Problem requirements:
According to the text about adopting a rescue puppy, what was the name of the rescue organization whose website was found?

Text passage:
++++++++++
After waiting in the freezing car (our heater didn't/still doesn't) work, we were first in line. Unfortunately, the lady who gave out the tickets that morning gave us ticket #2. They'd given the first ticket to another lady, who'd curiously looked in the window and pointed to a staffer--now I know she was pointing to one of her friends. They'd had an inside connection, and they stole the puppy I wanted right from under my nose. Something I'll never forgive any of them for.

We left without a puppy, devastated.

Then maybe a month later, we found a website--Molly's Moments. They were a rescue organization that was saving a litter of Australian Shepherds-mix puppies from South Carolina. I fell in love with a little boy named Jensen, but his adoption was already pending. So I wanted a beautiful tri-girl named Julia, I think. She was also pending adoption. My third choice was a tie--There were two pups left--one Jessa and one Jenna. They were both cute, and the only notable difference between their doberman coloring was that Jessa had more brown on her face, and Jenna had more black.

After much deliberation, I put in a request to adopt Jessa.

The original transport fell through because they puppies tested positive for a parasite, and so about a month went by before they were deemed healthy enough to make the huge trip. My sister and I volunteered to assist with the last leg of the transport. As we were waiting in Portland, we received news that one of the girls had to stay behind because she was ill. We spent about 2 hours fearing it was Jessa not arriving that night, and when we were assured Jessa was still on her way, we spent a whole week worrying if there had been some mixup.

The puppies arrived in Portland, and we loaded them into my mom's Ford Explorer. They were scared, and I really wish we had taken more time to admire them, but they were loaded in and we were on our way to Bryant Pond, to deliver them. Out-of-state rescue dogs must undergo a week of quarantine when they arrive in Maine, so that was truly agonizing. I remember when we arrived at the shelter, the woman's son picked up Pria and put her in my arms. I never wanted to let her go. She was so tiny, with long legs and a beautiful coat. It was so late that we didn't want to keep the woman up late, so we left rather quickly, but not before snapping a few shots with our cell phones-- I wish we had taken more.

All week, I kept waiting for a call: "Amanda? Sorry, there was a mixup and Jessa didn't make it up. Your puppy will be here ____ and after a week you can pick her up?"

That call never came. If memory serves, we were supposed to pick her up on the 8th of March. It was a Saturday.  Something happened, though, and if we didn't get her sooner, we wouldn't be able to get her until later, so the woman agreed to meet me at Food City after work on Friday, the 7th. I was so excited I asked my boss if I could leave early (this was back when she liked me) and went to get my puppy. This was another time I wish I'd savored the moment more, but I was bursting with new-mom jitters that I didn't. She also didn't come with a collar, so Heather showed me how to use a leash as a make-shift harness and I was so worried about the traffic on 302 that I quickly put her in the crate in the back of my mom's truck. I was determined to do right by her, and that meant crate training.
++++++++++
Dataset excerpts:
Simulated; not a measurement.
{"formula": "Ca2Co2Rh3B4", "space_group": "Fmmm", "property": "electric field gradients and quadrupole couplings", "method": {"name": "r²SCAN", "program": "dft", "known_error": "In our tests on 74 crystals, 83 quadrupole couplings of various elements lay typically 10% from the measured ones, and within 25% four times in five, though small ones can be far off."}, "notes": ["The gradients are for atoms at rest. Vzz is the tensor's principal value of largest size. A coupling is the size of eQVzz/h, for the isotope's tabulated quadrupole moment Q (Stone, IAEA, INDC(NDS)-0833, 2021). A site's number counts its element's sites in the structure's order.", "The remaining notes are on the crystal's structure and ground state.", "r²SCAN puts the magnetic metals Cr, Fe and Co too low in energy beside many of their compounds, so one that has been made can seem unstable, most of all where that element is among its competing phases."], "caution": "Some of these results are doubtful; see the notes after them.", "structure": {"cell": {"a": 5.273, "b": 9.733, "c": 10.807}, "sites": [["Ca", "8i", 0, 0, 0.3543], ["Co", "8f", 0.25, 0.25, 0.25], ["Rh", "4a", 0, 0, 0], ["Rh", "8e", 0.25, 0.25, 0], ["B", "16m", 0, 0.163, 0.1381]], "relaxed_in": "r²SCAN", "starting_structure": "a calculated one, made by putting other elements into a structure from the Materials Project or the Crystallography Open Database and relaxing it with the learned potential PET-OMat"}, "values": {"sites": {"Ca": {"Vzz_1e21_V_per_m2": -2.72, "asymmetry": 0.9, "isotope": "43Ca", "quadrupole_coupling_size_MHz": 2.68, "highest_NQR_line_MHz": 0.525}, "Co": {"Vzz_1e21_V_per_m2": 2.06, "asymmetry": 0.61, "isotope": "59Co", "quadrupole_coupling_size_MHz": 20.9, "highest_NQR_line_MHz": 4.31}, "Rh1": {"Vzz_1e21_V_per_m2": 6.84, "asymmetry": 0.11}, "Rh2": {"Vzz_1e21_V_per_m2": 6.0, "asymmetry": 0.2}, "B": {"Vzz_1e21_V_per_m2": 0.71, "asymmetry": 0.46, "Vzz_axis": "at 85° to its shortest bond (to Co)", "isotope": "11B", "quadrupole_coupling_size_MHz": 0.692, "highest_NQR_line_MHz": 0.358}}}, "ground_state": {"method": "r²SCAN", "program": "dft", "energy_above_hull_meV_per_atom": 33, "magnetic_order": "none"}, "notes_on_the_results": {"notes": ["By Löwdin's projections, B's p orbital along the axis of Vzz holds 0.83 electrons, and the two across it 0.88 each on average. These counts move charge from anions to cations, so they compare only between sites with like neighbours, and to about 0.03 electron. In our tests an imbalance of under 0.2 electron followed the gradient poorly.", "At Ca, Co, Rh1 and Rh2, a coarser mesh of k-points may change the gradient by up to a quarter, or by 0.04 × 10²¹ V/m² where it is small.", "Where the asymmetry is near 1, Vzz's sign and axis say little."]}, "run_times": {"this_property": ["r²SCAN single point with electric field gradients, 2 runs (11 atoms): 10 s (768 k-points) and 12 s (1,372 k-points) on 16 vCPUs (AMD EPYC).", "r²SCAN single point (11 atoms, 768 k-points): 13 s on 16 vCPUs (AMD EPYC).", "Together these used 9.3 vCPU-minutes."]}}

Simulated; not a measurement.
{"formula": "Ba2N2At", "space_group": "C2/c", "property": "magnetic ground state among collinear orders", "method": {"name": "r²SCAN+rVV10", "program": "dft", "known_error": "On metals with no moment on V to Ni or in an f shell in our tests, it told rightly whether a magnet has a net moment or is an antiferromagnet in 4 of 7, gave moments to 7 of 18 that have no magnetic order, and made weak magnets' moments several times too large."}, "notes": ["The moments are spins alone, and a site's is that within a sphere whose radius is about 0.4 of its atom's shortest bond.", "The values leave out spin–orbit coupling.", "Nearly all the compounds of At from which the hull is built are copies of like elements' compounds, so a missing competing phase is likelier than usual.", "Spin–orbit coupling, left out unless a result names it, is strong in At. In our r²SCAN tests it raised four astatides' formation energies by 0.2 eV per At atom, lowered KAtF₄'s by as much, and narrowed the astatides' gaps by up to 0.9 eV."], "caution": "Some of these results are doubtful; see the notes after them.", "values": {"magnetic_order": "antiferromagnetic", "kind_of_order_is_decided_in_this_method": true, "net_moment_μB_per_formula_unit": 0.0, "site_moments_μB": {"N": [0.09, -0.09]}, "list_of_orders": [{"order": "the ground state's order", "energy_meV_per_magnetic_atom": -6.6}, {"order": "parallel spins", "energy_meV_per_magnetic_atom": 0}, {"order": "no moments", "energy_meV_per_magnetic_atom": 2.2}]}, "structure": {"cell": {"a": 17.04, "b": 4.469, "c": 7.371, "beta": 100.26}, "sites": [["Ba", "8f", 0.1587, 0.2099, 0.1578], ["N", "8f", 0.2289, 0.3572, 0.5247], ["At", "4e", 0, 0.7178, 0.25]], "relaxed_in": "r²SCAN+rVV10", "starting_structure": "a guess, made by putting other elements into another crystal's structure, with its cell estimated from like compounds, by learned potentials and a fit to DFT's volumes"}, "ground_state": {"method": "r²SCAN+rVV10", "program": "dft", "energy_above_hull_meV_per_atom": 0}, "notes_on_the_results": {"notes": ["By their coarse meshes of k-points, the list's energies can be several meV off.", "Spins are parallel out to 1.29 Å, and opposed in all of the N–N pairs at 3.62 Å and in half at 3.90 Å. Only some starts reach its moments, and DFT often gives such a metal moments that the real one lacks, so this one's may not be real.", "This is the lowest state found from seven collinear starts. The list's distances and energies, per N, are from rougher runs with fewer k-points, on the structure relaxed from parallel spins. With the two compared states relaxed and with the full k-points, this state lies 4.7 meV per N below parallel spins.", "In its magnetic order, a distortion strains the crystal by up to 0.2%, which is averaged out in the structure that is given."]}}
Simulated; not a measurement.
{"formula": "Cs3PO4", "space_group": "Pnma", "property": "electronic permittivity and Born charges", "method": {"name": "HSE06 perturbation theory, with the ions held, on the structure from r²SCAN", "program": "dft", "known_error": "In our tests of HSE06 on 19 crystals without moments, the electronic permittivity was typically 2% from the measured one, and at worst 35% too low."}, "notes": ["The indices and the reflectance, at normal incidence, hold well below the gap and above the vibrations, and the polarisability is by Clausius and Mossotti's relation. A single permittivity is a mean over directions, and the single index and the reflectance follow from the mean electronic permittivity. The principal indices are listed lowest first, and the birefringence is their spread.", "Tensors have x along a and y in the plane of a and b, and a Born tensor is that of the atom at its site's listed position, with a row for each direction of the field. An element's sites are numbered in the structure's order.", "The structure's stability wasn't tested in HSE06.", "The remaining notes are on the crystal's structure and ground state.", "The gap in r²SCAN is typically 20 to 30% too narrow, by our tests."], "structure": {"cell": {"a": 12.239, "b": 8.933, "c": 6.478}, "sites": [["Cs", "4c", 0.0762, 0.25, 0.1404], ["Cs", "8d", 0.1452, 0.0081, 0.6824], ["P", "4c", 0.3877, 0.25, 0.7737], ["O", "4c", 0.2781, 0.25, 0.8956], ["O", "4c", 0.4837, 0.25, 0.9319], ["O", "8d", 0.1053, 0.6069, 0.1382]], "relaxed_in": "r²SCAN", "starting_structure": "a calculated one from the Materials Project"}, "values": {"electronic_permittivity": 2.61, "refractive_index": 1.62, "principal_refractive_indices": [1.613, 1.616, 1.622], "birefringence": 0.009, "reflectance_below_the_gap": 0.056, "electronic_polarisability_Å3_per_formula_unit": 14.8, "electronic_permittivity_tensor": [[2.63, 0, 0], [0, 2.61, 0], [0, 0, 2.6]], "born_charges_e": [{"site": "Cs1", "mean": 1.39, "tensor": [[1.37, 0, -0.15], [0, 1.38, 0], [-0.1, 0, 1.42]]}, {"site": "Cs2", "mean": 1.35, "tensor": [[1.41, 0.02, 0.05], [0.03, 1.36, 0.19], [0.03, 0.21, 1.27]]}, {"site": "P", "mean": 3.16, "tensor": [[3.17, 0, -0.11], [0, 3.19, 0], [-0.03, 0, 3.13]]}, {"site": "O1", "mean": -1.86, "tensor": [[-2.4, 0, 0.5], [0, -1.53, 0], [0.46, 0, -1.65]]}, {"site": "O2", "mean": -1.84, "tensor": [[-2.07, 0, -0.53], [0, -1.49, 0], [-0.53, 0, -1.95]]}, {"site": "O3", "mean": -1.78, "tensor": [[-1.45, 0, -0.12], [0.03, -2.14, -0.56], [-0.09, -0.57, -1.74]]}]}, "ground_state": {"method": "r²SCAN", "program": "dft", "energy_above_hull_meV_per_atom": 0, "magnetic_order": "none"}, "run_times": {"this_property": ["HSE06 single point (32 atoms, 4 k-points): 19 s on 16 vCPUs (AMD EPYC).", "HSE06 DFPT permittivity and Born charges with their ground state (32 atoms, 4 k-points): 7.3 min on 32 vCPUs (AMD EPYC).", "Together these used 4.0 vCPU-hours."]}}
++++++++++
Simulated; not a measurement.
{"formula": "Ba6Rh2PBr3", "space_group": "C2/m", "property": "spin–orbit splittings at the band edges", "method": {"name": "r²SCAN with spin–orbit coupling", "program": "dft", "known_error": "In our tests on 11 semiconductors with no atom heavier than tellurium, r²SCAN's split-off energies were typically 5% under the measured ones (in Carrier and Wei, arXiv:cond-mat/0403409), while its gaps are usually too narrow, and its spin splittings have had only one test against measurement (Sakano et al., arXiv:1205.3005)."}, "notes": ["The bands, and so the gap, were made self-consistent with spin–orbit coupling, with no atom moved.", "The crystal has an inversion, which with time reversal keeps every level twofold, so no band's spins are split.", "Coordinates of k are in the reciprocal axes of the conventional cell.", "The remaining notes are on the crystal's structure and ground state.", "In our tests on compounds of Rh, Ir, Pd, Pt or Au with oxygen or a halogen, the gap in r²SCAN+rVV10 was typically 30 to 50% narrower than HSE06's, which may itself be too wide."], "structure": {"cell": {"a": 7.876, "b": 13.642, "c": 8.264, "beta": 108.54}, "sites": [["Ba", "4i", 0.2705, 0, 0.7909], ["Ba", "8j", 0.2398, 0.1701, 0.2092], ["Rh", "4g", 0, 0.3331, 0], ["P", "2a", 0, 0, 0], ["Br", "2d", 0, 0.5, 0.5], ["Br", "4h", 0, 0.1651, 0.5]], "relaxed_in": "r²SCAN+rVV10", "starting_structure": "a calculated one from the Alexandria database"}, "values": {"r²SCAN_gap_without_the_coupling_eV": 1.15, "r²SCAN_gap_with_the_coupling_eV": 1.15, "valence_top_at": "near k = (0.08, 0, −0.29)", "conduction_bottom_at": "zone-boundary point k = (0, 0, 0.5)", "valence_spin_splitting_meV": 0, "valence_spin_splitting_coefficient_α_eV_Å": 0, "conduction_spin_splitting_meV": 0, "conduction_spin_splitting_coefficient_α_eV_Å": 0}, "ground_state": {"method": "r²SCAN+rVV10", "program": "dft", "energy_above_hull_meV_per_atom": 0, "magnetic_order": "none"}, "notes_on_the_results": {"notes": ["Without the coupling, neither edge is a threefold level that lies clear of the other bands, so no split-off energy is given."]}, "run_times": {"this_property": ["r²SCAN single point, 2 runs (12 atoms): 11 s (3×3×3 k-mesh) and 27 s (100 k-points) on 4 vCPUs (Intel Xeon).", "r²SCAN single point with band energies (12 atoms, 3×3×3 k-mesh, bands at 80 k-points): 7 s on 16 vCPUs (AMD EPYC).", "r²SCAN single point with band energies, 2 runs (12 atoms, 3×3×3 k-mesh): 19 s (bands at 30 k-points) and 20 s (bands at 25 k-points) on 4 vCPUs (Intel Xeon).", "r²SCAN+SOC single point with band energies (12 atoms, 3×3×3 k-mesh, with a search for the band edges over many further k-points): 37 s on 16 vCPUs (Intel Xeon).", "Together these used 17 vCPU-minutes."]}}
++++++++++
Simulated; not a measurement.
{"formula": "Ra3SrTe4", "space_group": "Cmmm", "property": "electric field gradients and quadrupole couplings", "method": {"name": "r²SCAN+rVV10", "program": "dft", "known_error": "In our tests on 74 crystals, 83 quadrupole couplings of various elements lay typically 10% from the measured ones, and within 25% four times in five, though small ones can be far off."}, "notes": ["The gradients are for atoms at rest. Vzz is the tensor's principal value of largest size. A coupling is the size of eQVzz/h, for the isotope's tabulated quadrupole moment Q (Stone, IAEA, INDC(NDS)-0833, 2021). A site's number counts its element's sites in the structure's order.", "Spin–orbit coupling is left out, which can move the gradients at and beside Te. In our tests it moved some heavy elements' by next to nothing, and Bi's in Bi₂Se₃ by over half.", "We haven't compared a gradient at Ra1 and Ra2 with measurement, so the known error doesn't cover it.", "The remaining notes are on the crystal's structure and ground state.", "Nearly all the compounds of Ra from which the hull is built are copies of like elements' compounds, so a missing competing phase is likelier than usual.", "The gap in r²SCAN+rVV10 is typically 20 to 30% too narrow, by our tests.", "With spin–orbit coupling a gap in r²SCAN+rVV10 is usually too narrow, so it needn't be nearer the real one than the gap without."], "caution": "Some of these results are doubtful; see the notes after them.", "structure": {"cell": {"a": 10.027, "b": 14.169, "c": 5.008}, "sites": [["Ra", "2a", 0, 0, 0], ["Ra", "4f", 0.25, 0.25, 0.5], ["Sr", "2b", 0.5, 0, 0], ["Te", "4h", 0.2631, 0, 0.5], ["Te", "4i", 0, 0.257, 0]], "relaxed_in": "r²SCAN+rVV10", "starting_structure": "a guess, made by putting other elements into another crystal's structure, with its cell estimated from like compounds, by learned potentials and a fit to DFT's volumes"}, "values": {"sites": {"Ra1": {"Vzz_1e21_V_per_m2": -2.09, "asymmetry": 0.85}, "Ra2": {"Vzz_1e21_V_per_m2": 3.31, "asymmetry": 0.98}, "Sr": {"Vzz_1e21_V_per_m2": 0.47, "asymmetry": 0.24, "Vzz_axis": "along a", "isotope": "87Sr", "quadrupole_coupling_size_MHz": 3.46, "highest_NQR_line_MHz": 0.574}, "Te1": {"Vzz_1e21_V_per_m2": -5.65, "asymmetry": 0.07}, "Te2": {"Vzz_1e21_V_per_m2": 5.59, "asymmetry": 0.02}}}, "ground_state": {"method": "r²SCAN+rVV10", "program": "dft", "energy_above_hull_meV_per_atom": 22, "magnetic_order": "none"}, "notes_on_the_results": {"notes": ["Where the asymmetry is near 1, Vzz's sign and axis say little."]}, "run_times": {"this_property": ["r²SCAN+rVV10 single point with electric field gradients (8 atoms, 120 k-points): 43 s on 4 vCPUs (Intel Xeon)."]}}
++++++++++
Reply to the exercise:
Molly's Moments